Liverpool Biennial

This sixth edition of the Liverpool Biennial of Art is a quieter, more thoughtful affair than usual, with plenty of political edge giving it bite and relevance. Driven by Director Lewis Bigg’s fury at the bankers who have nearly brought the country to bankruptcy – and with the arts subsequently facing a potential 25% cut – he has insisted that all work should have a holistic impact, on mind, body and spirit, hence the theme of Touched. The sobering subtext of this Biennial is “enjoy it while you can”.

As always, it is grand in ambition and internationally focused, while remaining absolutely rooted in the city. The unique aspect of the Liverpool Biennial is its enormous commissioning programme, where every two years, 40 or so artists are commissioned to make new site-specific pieces especially for Liverpool. The range and scope is enormous, although this year marks a change – fewer pieces in the public realm, and for the first time, five artists are showing work that has already been seen.

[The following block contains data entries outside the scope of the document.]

Ga vacancy migration in Li$_4$Sc$_3$Ga$_3$Mo$_2$O$_{17}$ in R3m (ion charge: 2, path: the easiest) was studied in ML-r²SCAN on a learned potential's paths, where its barrier height for migration equals 1.58 eV. Within ML-r²SCAN on a learned potential's paths, O migration by the vacancy mechanism in Hf3O in R-3c (path: the easiest) is found to have a barrier height for migration of 2.41 eV. Sr hopping between interstitial positions in SrHf$_3$SnAu$_6$O$_{18}$ in I4/mmm (ion charge: 2, path: the easiest) was studied in ML-r²SCAN on a learned potential's paths, where its barrier height for migration equals 1.59 eV. Mg hopping between interstitial positions in Mg$_6$Ag$_3$Hg$_4$Ge$_2$P$_9$ in P1 (ion charge: 2, path: the easiest) was studied in ML-r²SCAN on a learned potential's paths, where its barrier height for migration equals 0.69 eV. B migration by the interstitial mechanism in MoB3As5 in P63mc (charge: 2, path: the easiest) was studied in ML-r²SCAN on a learned potential's paths, where its barrier height for migration equals 0.78 eV. Ag migration by the vacancy mechanism in AgGa3Sb2Te2 in P-4m2 (charge: 1, path: the easiest) was studied in ML-r²SCAN+rVV10 on a learned potential's paths, where its barrier height for migration equals 0.75 eV. Within ML-r²SCAN+rVV10 on a learned potential's paths, Sr hopping between interstitial positions in SrS$_2$ (strontium disulfide) in I4/mcm (ion charge: 2, path: the easiest) is found to have a barrier height for migration of 0.36 eV. Within ML-r²SCAN on a learned potential's paths, S vacancy migration in Sc$_6$GeS$_4$ in Cmcm (path: the easiest) is found to have a barrier height for migration of 2.45 eV. Within ML-r²SCAN on a learned potential's paths, Ba hopping between interstitial positions in Ba$_2$Mn$_2$OTe$_2$F$_2$ in I4/mmm (ion charge: 2, path: the easiest) is found to have a barrier height for migration of 0.71 eV. S hopping between interstitial positions in ordered Zn$_{0.75}$Mg$_{0.25}$S in Cc (path: the easiest) was studied in ML-r²SCAN on a learned potential's paths, where its barrier height for migration equals 0.48 eV. Within ML-r²SCAN on a learned potential's paths, Cu migration by the vacancy mechanism in Cu4BaP10 in R3m (charge: 1, path: the easiest) is found to have a barrier height for migration of 1.12 eV. Ac hopping between interstitial positions in Ac$_2$ONI in I$\bar{4}$m2 (ion charge: 2, path: the easiest) was studied in ML-r²SCAN+U on a learned potential's paths, where its barrier height for migration equals 1.01 eV. Within ML-HSE06 on a learned potential's paths, Cu hopping between interstitial positions in BaCuYO$_3$ in Cmcm (ion charge: 1, path: the easiest) is found to have a barrier height for migration of 0.33 eV. Na migration by the vacancy mechanism in RbNaZn3O4 in Cm (charge: 2, path: the easiest) was studied in ML-r²SCAN on a learned potential's paths, where its barrier height for migration equals 0.85 eV. Within ML-r²SCAN on a learned potential's paths, K vacancy migration in KNbP$_2$O$_8$ in P6$_3$22 (ion charge: 1, path: the easiest) is found to have a barrier height for migration of 1.10 eV. Within ML-r²SCAN on a learned potential's paths, O vacancy migration in Lu$_2$MoO$_6$ in I$\bar{4}$2m (ion charge: -2, path: the easiest) is found to have a barrier height for migration of 0.57 eV. Se hopping between interstitial positions in MgSe (magnesium selenide) in F$\bar{4}$3m (path: the easiest) was studied in ML-r²SCAN+rVV10 on a learned potential's paths, where its barrier height for migration equals 0.40 eV. O migration by the vacancy mechanism in Cs2NiInO4 in Cmc21 (charge: -2, path: the easiest) was studied in ML-HSE06 on a learned potential's paths, where its barrier height for migration equals 0.79 eV. Within ML-r²SCAN+rVV10 on a learned potential's paths, Se migration by the vacancy mechanism in P2Se3 in Pnma (charge: -2, path: the easiest) is found to have a barrier height for migration of 0.67 eV. Ba vacancy migration in BaTiSi$_3$O$_9$ in I$\bar{4}$m2 (ion charge: 2, path: the easiest) was studied in ML-r²SCAN on a learned potential's paths, where its barrier height for migration equals 1.90 eV. Within ML-r²SCAN on a learned potential's paths, Zn vacancy migration in Zn$_3$Co in Fm$\bar{3}$m (path: the easiest) is found to have a barrier height for migration of 0.30 eV. Cd hopping between interstitial positions in Cd$_2$H$_3$F in P4$_2$/mnm (ion charge: 2, path: the easiest) was studied in ML-HSE06 on a learned potential's paths, where its barrier height for migration equals 0.30 eV. Al migration by the interstitial mechanism in Al in Fd-3m (path: the easiest) was studied in ML-r²SCAN on a learned potential's paths, where its barrier height for migration equals 0.11 eV. O vacancy migration in Cd$_3$GeO in Pm$\bar{3}$m (ion charge: -2, path: the easiest) was studied in ML-r²SCAN on a learned potential's paths, where its barrier height for migration equals 1.80 eV. Ca vacancy migration in CaLa$_2$O$_4$ in Pnma (ion charge: 2, path: the easiest) was studied in ML-HSE06 on a learned potential's paths, where its barrier height for migration equals 0.83 eV. Within ML-r²SCAN on a learned potential's paths, Ba vacancy migration in Ba$_2$Hf$_7$S$_{16}$ in R$\bar{3}$ (ion charge: 2, path: the easiest) is found to have a barrier height for migration of 1.18 eV. Pd vacancy migration in Sr$_2$PdP in P2$_1$/m (path: the easiest) was studied in ML-r²SCAN on a learned potential's paths, where its barrier height for migration equals 1.28 eV. Within ML-r²SCAN on a learned potential's paths, Sr migration by the vacancy mechanism in SrAs2Cl6 in P-31m (charge: 2, path: the easiest) is found to have a barrier height for migration of 1.17 eV. Bi vacancy migration in Bi$_2$Te$_2$Se in P2$_1$2$_1$2 (ion charge: 3, path: the easiest) was studied in ML-HSE06 on a learned potential's paths, where its barrier height for migration equals 1.05 eV. Ir hopping between interstitial positions in Cr$_2$RhIr in P6/mmm (path: the easiest) was studied in ML-r²SCAN on a learned potential's paths, where its barrier height for migration equals 0.89 eV. Within ML-HSE06 on a learned potential's paths, Ge hopping between interstitial positions in AuInGeTe$_4$ in I$\bar{4}$ (path: the easiest) is found to have a barrier height for migration of 0.68 eV. Within ML-r²SCAN+rVV10 on a learned potential's paths, Hg hopping between interstitial positions in HgGa$_2$SnAs$_4$ in I$\bar{4}$2m (ion charge: 2, path: the easiest) is found to have a barrier height for migration of 0.63 eV.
{"formula": "Zr5Te", "sg": "C2/m", "xc": "ML-r²SCAN", "electrical resistivity at 300 K [μΩ-cm]": 86}
{"formula": "Y18Co10Bi3As2P2", "sg": "Immm", "xc": "ML-r²SCAN", "electrical resistivity at 300 K [μΩ-cm]": 119}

## P63/mmc Ho(10-11) on I-42d SiO2(001)
ML-r²SCAN+rVV10 with HSE06 band edges results
remark: this method failed a lab check; 4f levels left out
electron barrier: 2.02 eV

## Pnma SrNbO3(100) on P212121 ZnO2H2(010)
ML-r²SCAN+rVV10 with HSE06 band edges results
remark: this method failed a lab check
electron barrier: 0.38 eV

## MgPd(110) (Pm-3m)/BiS2(110) (C2/m) contact
ML-r²SCAN+rVV10 with HSE06 band edges results
remark: this method failed a lab check
electron barrier: 0.30 eV

## RhSi(100) (P2_13)/KZnF3(100) (Pm-3m) contact
ML-r²SCAN+rVV10 with HSE06 band edges results
remark: this method failed a lab check
electron barrier: 2.53 eV

## Mo2N(001) (I4_1/amd)/SnO2(101) (P4_2/mnm) contact, lattice match 2
ML-r²SCAN+rVV10 with HSE06 band edges results
remark: this method failed a lab check
electron barrier: -0.15 eV

## TiTe2(0001) (P-3m1)/BaSnO3(100) (Pm-3m) contact, lattice match 3
ML-r²SCAN+rVV10 with HSE06 band edges results
remark: this method failed a lab check
electron barrier: 1.10 eV

## TiSe2(0001) (P-3m1)/InSe(0001) (R3m) contact
ML-r²SCAN+rVV10 with HSE06 band edges results
remark: this method failed a lab check
electron barrier: 0.77 eV

## Pnnm Ti2Se(100) on I4/mmm Sr4Sb2O(001)
ML-r²SCAN+rVV10 with HSE06 band edges results
remark: this method failed a lab check
electron barrier: 0.16 eV

## BaAg5(0001) (P6/mmm)/ZrO2(001) (P4_2/nmc) contact
ML-r²SCAN+rVV10 with HSE06 band edges results
remark: this method failed a lab check
electron barrier: 0.86 eV

## Cu2SnTe3(010) (Imm2)/CuRhO2(01-12) (R-3m) contact
ML-r²SCAN+rVV10 with HSE06 band edges results
remark: this method failed a lab check
electron barrier: 1.15 eV

## TiRu(100) (Pm-3m)/Zr3GeO8(101) (I-42m) contact
ML-r²SCAN+rVV10 with HSE06 band edges results
remark: this method failed a lab check
electron barrier: 1.23 eV

## Cu3Al(001) (Pmmn)/InI(010) (Cmcm) contact
ML-r²SCAN+rVV10 with HSE06 band edges results
remark: this method failed a lab check
electron barrier: 0.85 eV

A fitted model's guesses for possibly hypothetical materials (not simulated directly).

When Pm-3m ScPd3 (110) on top of Pnma LaBO3 (100) is calculated with ML-r2SCAN+rVV10 (remark: this method failed a lab check), the interface separation energy is 1.74 J m⁻².
When P21/c Ba2TiO4 (010) on top of P63/mmc MoTe2 (0001) is calculated with ML-r2SCAN+rVV10 (remark: this method failed a lab check), the interface separation energy is 0.29 J m⁻².
We ran ML-r2SCAN+rVV10 on R-3c Ga2O3(0001) on R-3m RbSmSe2(0001) (remark: this method failed a lab check) and found that its interface separation energy is 0.61 J m⁻².
We ran ML-r2SCAN+rVV10 on Fd-3m LuIr2(110) on Fm-3m LaS(100) (remark: this method failed a lab check) and found that its interface separation energy is 2.54 J m⁻².
When P63/mmc YSF (0001) on top of Fm-3m LaSe (100) is calculated with ML-r2SCAN+rVV10 (remark: this method failed a lab check), the interface separation energy is 1.18 J m⁻².
When Fm-3m Rb2Se (111) on top of P21/c TaON (11-1) is calculated with ML-r2SCAN+rVV10 (remark: this method failed a lab check), the interface separation energy is 0.33 J m⁻².
When R-3m Y2C (0001) on top of P-3m1 Pd3P2S8 (0001) is calculated with ML-r2SCAN+rVV10 (remark: this method failed a lab check), the interface separation energy is 2.81 J m⁻².
We ran ML-r2SCAN+rVV10 on R-3m CuRhO2 (10-14) on top of F-43m ScAuSn (100) (remark: this method failed a lab check) and found that its interface separation energy is 2.64 J m⁻².
When Cmcm ScSi (001) on top of P42/mnm CoF2 (100) is calculated with ML-r2SCAN+rVV10 (remark: this method failed a lab check), the interface separation energy is 1.51 J m⁻².
We ran ML-r2SCAN+rVV10 on R-3m NaTmS2 (10-14) on top of R-3m GaGeTe (0001) (remark: this method failed a lab check) and found that its interface separation energy is 0.29 J m⁻².
We ran ML-r2SCAN+rVV10 on Fm-3m Ag (111) on top of P-6m2 InSe (0001) (remark: this method failed a lab check) and found that its interface separation energy is 0.59 J m⁻².
When Cmc21 WP2 (021) on top of I4122 CdAs2 (100) is calculated with ML-r2SCAN+rVV10 (remark: this method failed a lab check), the interface separation energy is 1.04 J m⁻².
We ran ML-r2SCAN+rVV10 on Fm-3m Ac (111) on top of Fm-3m NiSi2 (111) (remark: this method failed a lab check) and found that its interface separation energy is 2.63 J m⁻².
When Pm-3m AuZn (110) on top of F-43m ZnSe (110) is calculated with ML-r2SCAN+rVV10 (remark: this method failed a lab check), the interface separation energy is 0.87 J m⁻².
We ran ML-r2SCAN+rVV10 on Pm-3m TmAu(110) on F-43m GaAs(111)B, fit 2 (remark: this method failed a lab check) and found that its interface separation energy is 2.11 J m⁻².
When Pm-3n Nb3Pt (110) on top of P42/nmc ZrO2 (100) is calculated with ML-r2SCAN+rVV10 (remark: this method failed a lab check), the interface separation energy is 2.66 J m⁻².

There are a number of politically charged works, most notably “Recession” by Karmelo Bermejo and the curated mini-exhibition Re:Thinking Trade, which has advertising and consumerism in its sights. Although without any new insights, it’s a truism that old truths need to be restated for each new generation.

Daniel Hlobo’s “Ndize” at the Bluecoat Arts Centre is a delightful and evocative sensory experience that takes you somewhere completely different, but for me, the best work is in the non-gallery spaces. In Renshaw Street, Ryan Trecartin’s trilogy of videos stand out. Parodying hi-energy youth orientated reality TV, it is a kind of Korean Little Britain, riveting, dense and extraordinary to watch.

A pairing of works by Alfredo Jaar and Cristina Lucas in the old Europleasure building gain by their proximity. Lucas has produced “Touch and Go”; an elegiac film of unionists and their families vandalising this now derelict building that once housed a long gone European company. In a gleeful expression of frustration at market failure, individuals enjoy throwing stones through its windows, the camera lingering symbolically on the shattering glass.

In “We wish to inform you that we didn’t know”, Jaar has footage of Bill Clinton apologising to a Rwandan audience for not acting more quickly and appropriately during the 1994 genocide, implying that he had not fully understood the gravity and ferocity of the situation. This is followed with testimony from three survivors of the genocide. A compelling piece, it makes me return to Clinton’s autobiography and read again what he has to say about his actions at this time.

Sachiko Abe is obsessively performing “Cut Papers” at the A Foundation space. To say more will spoil its surprise, but it’s a must see.

And finally, this year’s John Moores exhibition is all about painting. This might seem like stating the obvious, but believe me, it isn’t. For the first time in years, there is a decent collection of artists at the top of their painting game discussing the range and versatility of the medium. A joy.